Blocks, function arguments, setter expressions, dynamic keys, and function bodies are all examples of variable scopes. As soon as a scope is finished running, all variables defined within it are discarded.
Child scopes
Child scopes inherit variables from parent scopes. In addition, they may define their own variables.
{
<$a = 1>
{
<$b = 2>
[add: <a>; <b>] # Outputs "3"
}
}
Shadowing
Variables in a parent scope can be temporarily hidden ("shadowed") by defining a variable of the same name in a child scope.
When the child variable goes out of scope, the shadowed parent variable will once again become accessible.
# Define variable `a` in parent scope
<$a = foo>
a is <a>\n
{
# Define another variable `a` in child scope
# Parent variable is not affected
<$a = bar>
a is <a>\n
}
# Parent variable takes over after child scope exits
a is <a>
##
Output:
a is foo
a is bar
a is foo
##
Constants
Constants are much like variables in that they are scoped the same way and store a value. Unlike variables, however, constants are immutable: they can only be assigned within a definition, and cannot be redefined.
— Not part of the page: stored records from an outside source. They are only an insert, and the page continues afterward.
# Learned estimates of DFT results for real and hypothetical materials

RhCu₆Ga (P6₃/mmc) by ML-r²SCAN → estimated band gap 0.00 eV
Pt(111) on Na2O(110) (antifluorite structure) by ML-r2SCAN+rVV10 with HSE06 band edges → electron barrier 1.41 eV
chalcopyrite LiGaSe₂ by ML-r2SCAN+rVV10 → bulk modulus 41.4 GPa
film of a-B₀.₇Ga₀.₃O₁.₅ on InGaAs₂ by ML-r2SCAN with hybrid band edges, after melting in r2SCAN (remark: this method failed a lab check) → electron barrier 3.31 eV
HfVAg (101) surface (C2/m) by ML-r²SCAN → work function 4.02 eV
ZnO/Mg0.0625Cd0.125Zn0.8125O on Al0.0625Ga0.9375N(0001) by ML-HSE06 + spin-orbit coupling (remark: this method failed a lab check) → electron barrier from the first layer into the second -0.24 eV
YAgGe (P6₃mc) by ML-PBEsol → resistivity at 300 K 43.6 μΩ cm
amorphous SiO₂/HfO₂ with a mixed-oxide dipole layer (75% Pa, 25% Sr) by ML-r²SCAN (remark: a learned potential made the glass; this method failed a lab check; the HfO2 is largely crystalline) → threshold shift -0.366 V
K₂RhO₃ (Immm) by ML-PBEsol → shear modulus 29.7 GPa
ZnSiAsP (Cc), V_As by ML-r2SCAN with HSE06 band edges (remark: further charges may be stable) → transition level above valence band (+1/0) 0.69 eV
a-HfO₂ with a crystalline Lu overlayer, with 4.5 O/nm² at the interface by ML-r²SCAN (remark: a learned potential made the glass; this method failed a lab check) → effective work function 3.37 eV
NiPTe (100) surface (Pmn2₁) by ML-PBEsol → surface energy 0.30 J/m2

Estimates, from a fitted model

# ML-estimated band gap [eV]; ML-estimated incompressibility [GPa]; ML-estimated isotropic shear modulus [gigapascals]
In0.97Cr0.03Se is 1.19 33 14.9
GaV3O9 is 2.44 45 29.7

The syntax to define a constant is simple: where variable definitions use $, constant definitions use %:
# Variable definition
<$mutable-value = 123>
# Constant definition
<%constant-value = 123>
<mutable-value = 456> # works as expected
<constant-value = 456> # error
Constants can still be shadowed by child scopes.
<%foo = 123>
{
<$foo = 456> # this is valid since we're not reassigning ^foo
}
By-ref constants have interior mutability
Storing a by-ref type, such as a list or map, in a constant does not prevent its contents from being changed; it only guarantees that the reference stored by the constant cannot change.
# Create a constant list
<%special-list = (: 1; 2; 3)>
# Modifying the contents is still allowed
[push: <special-list>; 4] # list now contains (: 1; 2; 3; 4)
# Swapping out the list itself is not allowed
<special-list = (: 7; 8; 9)> # error!